Nasscom expects IT industry export growth to be flat in FY16

The Indian IT industry, according to lobby body NASSCOM‘s projections released on Tuesday, is on course to report good numbers in 2014/15. It will cobble up revenues of $146 billion, although $14 billion of this is e-commerce revenues. That’s a first – NASSCOM never tabulated e-commerce sector revenues before but has probably started doing it since e-commerce is enabled by technology, similar to the business process industry. It also makes the IT industry‘s domestic revenues look bulkier than before.

But what is interesting are the export numbers. NASSCOM says that in 2014/15, the industry’s exports will grow 13 per cent to $98.5 billion. This is not much different from last fiscal’s growth.

And what’s in store next year? Exports growth would be flat next year too. In fact, it may even slip a bit. The body is guiding a growth between 12 and 14 per cent in 2015/16.

That doesn’t seem like great news but is a reality the Indian IT industry needs to swallow. It would be difficult for the industry to grow its exports any faster for many reasons.

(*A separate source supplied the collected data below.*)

Calculated properties

Compound; System; Functional; Remark; Lower limit of log_10[R_uptake(Cu(111))/R_uptake(SiOCH)] at 150 °C; Lower limit of log_10[R_uptake(Cu(111))/R_uptake(SiOCH)] at 250 °C; Lower limit of log_10[R_uptake(Cu(111))/R_uptake(SiOCH)] at 350 °C; Upper bound on log10 of the uptake-rate ratio, Cu(111) to SiOCH, at 150 °C; Upper bound on log10 of the uptake-rate ratio, Cu(111) to SiOCH, at 250 °C; Upper bound on log10 of the uptake-rate ratio, Cu(111) to SiOCH, at 350 °C
bare Cu(111) versus methylated amorphous SiO2 (a model of SiOCH), with 2.8 Si-CH3 and 1.4 OH per nm²; "initial uptake of bis(ethylcyclopentadienyl)ruthenium after the inhibitor aniline (100 Pa; a full layer wherever it stays), partial pressure of the precursor: 10 Pa"; transition-state theory on optB88-vdW//r²SCAN+rVV10 (no better than guessing on published processes); "r2SCAN+rVV10 missed its lab check on sticking probabilities; first steps on ideal surfaces, not a film's selectivity; one patch of a glass that a learned potential made; the limits are for a further step that takes 1 s or no time; the slab may have a lower form; this approach missed its lab check on selectivity; uptake on Cu(111) is rough; uptake on SiOCH is rough"; 9.4; 9.8; 7.6; 18.1; 13.2; 10.4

DFT results

At the DFT-HSE06 level, cobalt monogermanide (P6₃/mmc, hexagonal) (B4-type starting model) (remark: doubtful: it includes the strain energy of another functional's geometry) shows a formation energy of 0.64 eV per atom.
Simulation summary

The (010) surface of CaRuO4 (P-1) was studied in DFT-r2SCAN, where its surface energy equals 0.7 J/m2. Within DFT-r2SCAN, the (10-12) surface of ScNi2Ge (P63/mmc) (no spin) is found to have a surface energy of 1.7 J/m2. The (010) surface of BaAg2SiS4 (I222) was studied in DFT-r2SCAN, where its surface energy equals 0.3 J/m2. The (120) surface of CuMg2GaS4 (Pmn21) was studied in DFT-r2SCAN, where its surface energy equals 0.6 J/m2. The (001) surface of PbLu2Te4 (P2/m) was studied in r2SCAN+rVV10, where its surface energy equals 0.3 J/m2. The (011) face of RhY3 (Pnma) was studied in DFT-r2SCAN, where its surface energy equals 1.1 J/m2. Within DFT-PBEsol, the (11-26) surface of LiNbO3-type ZnSnO3 (R3c) (remark: may be polar) is found to have a surface energy of 1.5 J/m2. Within DFT-r2SCAN, the (001) face of CuPtBa6 (Amm2) is found to have a surface energy of 0.3 J/m2. The (012) face of CuBa2GeSi2 (Fmmm) was studied in DFT-r2SCAN, where its surface energy equals 0.7 J/m2. Within DFT-r2SCAN, the (111) face of Mo7Ti (Im-3m) is found to have a surface energy of 3.2 J/m2. Within r2SCAN+rVV10, the (116) surface of Bi2O2Te (I4/mmm) is found to have a surface energy of 0.6 J/m2. The (0001) face of ZnBa3O4 (R-3c) was studied in DFT-r2SCAN, where its surface energy equals 0.5 J/m2. The (10-13) face of SnZnY (P6_3/mmc) was studied in r2SCAN+rVV10, where its surface energy equals 1.3 J/m2. Within DFT-r2SCAN, the (60-1) face of Gd3SbO3 (C2/m) (remark: perhaps lowered by a distortion) is found to have a surface energy of 1.0 J/m2. The (100) face of wurtzite-derived Mg2PN3 was studied in r2SCAN+rVV10, where its surface energy equals 1.7 J/m2. Within DFT-r2SCAN, the (01-12) face of Al2ZnAu2 (P-3m1) is found to have a surface energy of 1.1 J/m2.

{"compound": "Sc2Ti2Ni8Al3Ga", "space_group": "Cm", "method": "HSE06", "DOS within ~0.4 eV of E_F [states/eV per atom]": 0.538}
{"compound": "intermetallic Y2ScHf3Ir6", "space_group": "Immm", "method": "PBEsol", "DOS within ~0.4 eV of E_F [states/eV per atom]": 0.631, "frequency of the highest optical mode at Γ in the computed cell [cm^-1]": 262.9, "ScHfIr2–YHfIr2 mixing energy (I4/mmm endmembers as reference) [meV atom⁻¹]": 3.863}
{"compound": "intermetallic Mg2YPd4Sn", "space_group": "R-3m", "system": "neutral v(Y), 32-atom supercell", "method": "r2SCAN", "DOS within ~0.4 eV of E_F [states/eV per atom]": 0.358}
{"compound": "La2Ta2O5Se2", "space_group": "I4/mmm", "system": "neutral La interstitial, 33-atom cell", "method": "r2SCAN+SOC", "remark": "doubtful: the average over energy may be far from the value at the Fermi level itself, and can even change the other way", "DOS within ~0.4 eV of E_F [states/eV per atom]": 0.358}
{"compound": "intermetallic WNiIrCo", "space_group": "Ama2", "method": "v2-sregTM", "DOS within ~0.4 eV of E_F [states/eV per atom]": 0.783, "spin polarisation near the Fermi level [%]": -13.28, "highest spin magnetic moment among all atomic sites [Bohr magnetons]": 0.973}
{"compound": "Ti2Nb4Ni9", "space_group": "Cm", "method": "r2SCAN", "DOS within ~0.4 eV of E_F [states/eV per atom]": 0.902, "Ti2Ni3–Nb2Ni3 mixing energy (C2/m endmembers as reference) [meV atom⁻¹]": 1.525}
{"compound": "BaPd6Ge4 (barium palladium germanide)", "space_group": "P-6m2", "method": "OFR2", "DOS within ~0.4 eV of E_F [states/eV per atom]": 0.435}
{"compound": "CuO (copper oxide)", "space_group": "I4/m", "system": "neutral H(i), 32-atom supercell", "method": "HSE06", "DOS within ~0.4 eV of E_F [states/eV per atom]": 0.364}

One is its scale – at nearly $100 billion, a large percentage growth from here on may not be the correct indicator of the sector’s health, What the industry adds in incremental revenues may be a better sign of things to come. If the industry grows at 14 per cent next year, it would add nearly $14 billion to its exports tally incrementally.

The other reason for the industry’s flat growth is changes in spending patterns. In previous decades, companies across industries spent much of their IT budget on customising enterprise software products they bought.

However, products have become much more robust, thereby reducing the implementation cycle. Shorter implementation cycles mean less manpower – the Indian outsourcing industry’s revenue models are still dominantly based around people. More people equal more revenues.

Of course, there is a geographical threat in 2015/16. Demand from Europe has softened due to currency movements and economic challenges.

Discretionary spending is suspect. There are sectoral challenges, too. Falling crude prices could slow down discretionary spending from the oil and gas industries. Can the US, where demand remains strong, make up for Europe’s softness? Or will banking offset a slowdown in oil and gas? It will be a while before these questions can be answered.